Good story well told, Steve.
it does hold here--thanks enjoyably so.
Builds to a great close. So much unsaid and half-implied here. I know this guy. He's pissed and good, too.*
Very effective piece, Steven. The writing is immediate and real. Pulled me right in.
"Cretin idiot dogs… my wife rescued them both, fostered them. Otherwise the little black one… the ugly one with the underbite… would be at the bottom of a landfill in Stockton or Los Baños. That's where those banker thieves ruined the mortgages and where families abandoned their houses leaving pets chained up in weedy back gardens, howling for kibble, biting cockleburs from bloody paws."
Nice work. *
the ugly one and the retarded. Some character you have invented Steven. This guys logic again had me laughing. I enjoy the way your characters are thinking or saying something I ask myself if I am wrong for laughing about it. Nice.

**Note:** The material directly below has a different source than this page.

Relaxed structures: ZnSiO3

The crystal structure of ZnSiO3 was changed from Imm2 to Cm or R-3. The composition was held, and the atoms and the lattice relaxed within each structure's symmetry.

ZnSiO3 (Imm2), started as Imm2, relaxed in PBEsol+U (VASP):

brilliant. well realized. love it. *
So much to roll around in here. *
Fave, Steven. Your words "owned" me throughout.
Mormons on bikes and urban skunks! This was a fun read. I enjoyed all the peculiarities and details that really made this story come to life. Great work.
I have been very seriously contemplating adopting a rescue dog. Or two. I've been told if you are getting them for exercise, forget it.
Love this irreverent voice. I've got two rescues and I walk those damn dogs every day.*
I thought I'd favorited this one already. I have now!